Text under study Start Marker
Novak was quick to state that the events smacked of a conspiracy of insiders.
"Security experts and airline
officials agree privately that the simultaneous hijacking of four
jetliners was an 'inside job,' probably indicating complicity beyond
malfeasance," said Novak in the lead sentence of his weekly column only
two days after 9-11.
Novak's column continued: "In the rage
and mourning following Tuesday's disaster, few officials wanted to
dwell on how a 10-year hiatus of airline hijackings in this country
could be followed by four in one hour. At a minimum, the blame can be
put on ill-trained, incompetent personnel performing the screening of
passengers. At the worst, security experts fear collusion with
terrorists, possibly even extending to the cockpit. This is a subject
that the airlines are loathe to discuss."
Novak was not the only journalist to imply that insiders were active in implementing 9-11. New York Times columnist William Safire theorized that the terrorists had assistance from within the major U.S. intelligence agencies.
Safire, in his column of September 13,
2001, stated: "...knowledge of code words, presidential whereabouts and
possession of secret procedures indicates that the [9-11] terrorists
may have a mole in the White House—that, or informants in the
Secret Service, F.B.I., F.A.A. or C.I.A."
Text under study End Marker
■ Exercise aim
According to the text above on two columnists' reactions to 9-11:
(a) How long after 9-11 did Novak's column appear?
(b) Who did Novak say could be blamed "at a minimum"?
(c) Where did Safire suggest the terrorists might have a mole?
The data Start Marker
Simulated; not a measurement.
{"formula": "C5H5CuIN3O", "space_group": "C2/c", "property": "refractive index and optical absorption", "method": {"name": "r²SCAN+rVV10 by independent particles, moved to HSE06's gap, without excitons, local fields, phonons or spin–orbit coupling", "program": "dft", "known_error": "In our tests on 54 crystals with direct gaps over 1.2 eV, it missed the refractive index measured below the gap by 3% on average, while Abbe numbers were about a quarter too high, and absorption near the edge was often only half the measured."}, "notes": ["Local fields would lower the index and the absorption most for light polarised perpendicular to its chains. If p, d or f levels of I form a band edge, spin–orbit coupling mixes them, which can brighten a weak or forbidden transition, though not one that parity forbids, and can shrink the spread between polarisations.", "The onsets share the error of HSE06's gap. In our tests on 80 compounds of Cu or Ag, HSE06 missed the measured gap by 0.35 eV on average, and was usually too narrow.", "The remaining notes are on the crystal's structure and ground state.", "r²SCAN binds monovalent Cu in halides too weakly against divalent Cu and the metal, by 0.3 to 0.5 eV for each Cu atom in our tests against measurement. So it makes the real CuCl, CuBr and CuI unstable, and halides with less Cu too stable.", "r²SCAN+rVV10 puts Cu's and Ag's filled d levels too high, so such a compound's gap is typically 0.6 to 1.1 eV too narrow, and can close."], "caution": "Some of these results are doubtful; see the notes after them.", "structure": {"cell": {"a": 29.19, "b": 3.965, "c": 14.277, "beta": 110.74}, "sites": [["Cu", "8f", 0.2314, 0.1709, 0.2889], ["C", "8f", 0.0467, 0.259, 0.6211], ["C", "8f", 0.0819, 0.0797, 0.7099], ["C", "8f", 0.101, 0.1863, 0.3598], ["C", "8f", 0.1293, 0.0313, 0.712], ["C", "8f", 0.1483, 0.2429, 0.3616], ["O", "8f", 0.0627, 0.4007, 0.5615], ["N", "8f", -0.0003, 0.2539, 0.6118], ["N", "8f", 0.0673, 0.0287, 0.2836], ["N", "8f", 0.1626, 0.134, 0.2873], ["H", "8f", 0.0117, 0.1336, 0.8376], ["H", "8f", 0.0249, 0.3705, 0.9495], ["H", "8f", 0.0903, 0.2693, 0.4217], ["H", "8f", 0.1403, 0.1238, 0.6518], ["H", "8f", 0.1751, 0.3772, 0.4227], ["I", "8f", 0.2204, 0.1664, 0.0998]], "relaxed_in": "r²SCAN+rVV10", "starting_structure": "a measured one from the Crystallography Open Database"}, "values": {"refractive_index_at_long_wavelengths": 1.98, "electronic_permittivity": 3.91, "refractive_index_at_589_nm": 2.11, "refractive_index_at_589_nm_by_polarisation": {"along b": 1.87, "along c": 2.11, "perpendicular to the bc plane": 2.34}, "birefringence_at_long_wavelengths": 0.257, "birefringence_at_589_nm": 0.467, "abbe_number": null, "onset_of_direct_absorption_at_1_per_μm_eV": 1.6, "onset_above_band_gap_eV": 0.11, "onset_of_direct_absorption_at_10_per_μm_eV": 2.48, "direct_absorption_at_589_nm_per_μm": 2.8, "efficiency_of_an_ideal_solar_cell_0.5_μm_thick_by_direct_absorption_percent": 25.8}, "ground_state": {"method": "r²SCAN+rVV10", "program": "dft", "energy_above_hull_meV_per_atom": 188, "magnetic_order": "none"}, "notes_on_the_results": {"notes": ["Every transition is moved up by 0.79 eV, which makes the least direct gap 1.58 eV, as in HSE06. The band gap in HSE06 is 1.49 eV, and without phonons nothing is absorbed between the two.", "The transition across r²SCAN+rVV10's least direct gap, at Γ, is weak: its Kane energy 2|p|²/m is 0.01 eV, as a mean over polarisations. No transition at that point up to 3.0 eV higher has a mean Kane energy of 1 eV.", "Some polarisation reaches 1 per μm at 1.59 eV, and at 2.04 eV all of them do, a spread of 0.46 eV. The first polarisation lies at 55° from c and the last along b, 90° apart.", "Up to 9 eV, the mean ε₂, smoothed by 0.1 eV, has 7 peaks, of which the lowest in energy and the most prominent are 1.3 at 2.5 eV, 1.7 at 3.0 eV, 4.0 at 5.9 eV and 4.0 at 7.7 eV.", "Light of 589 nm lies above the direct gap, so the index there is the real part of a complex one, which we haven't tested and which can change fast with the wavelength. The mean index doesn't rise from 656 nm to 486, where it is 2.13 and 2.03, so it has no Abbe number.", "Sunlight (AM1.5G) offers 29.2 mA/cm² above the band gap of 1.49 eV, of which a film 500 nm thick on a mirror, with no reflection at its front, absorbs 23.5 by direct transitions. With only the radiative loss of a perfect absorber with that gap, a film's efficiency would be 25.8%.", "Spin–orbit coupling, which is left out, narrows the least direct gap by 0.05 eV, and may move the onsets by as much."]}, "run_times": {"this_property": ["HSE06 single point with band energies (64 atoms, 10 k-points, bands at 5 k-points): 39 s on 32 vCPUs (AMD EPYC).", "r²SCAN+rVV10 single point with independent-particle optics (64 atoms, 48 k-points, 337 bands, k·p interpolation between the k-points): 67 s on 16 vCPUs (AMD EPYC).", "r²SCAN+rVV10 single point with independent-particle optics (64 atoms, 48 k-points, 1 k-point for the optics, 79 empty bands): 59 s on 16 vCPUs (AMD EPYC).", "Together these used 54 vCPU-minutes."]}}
The data End Marker
■ Response to this exercise
(a) Two days after.
(b) Ill-trained, incompetent personnel screening passengers.
(c) In the White House.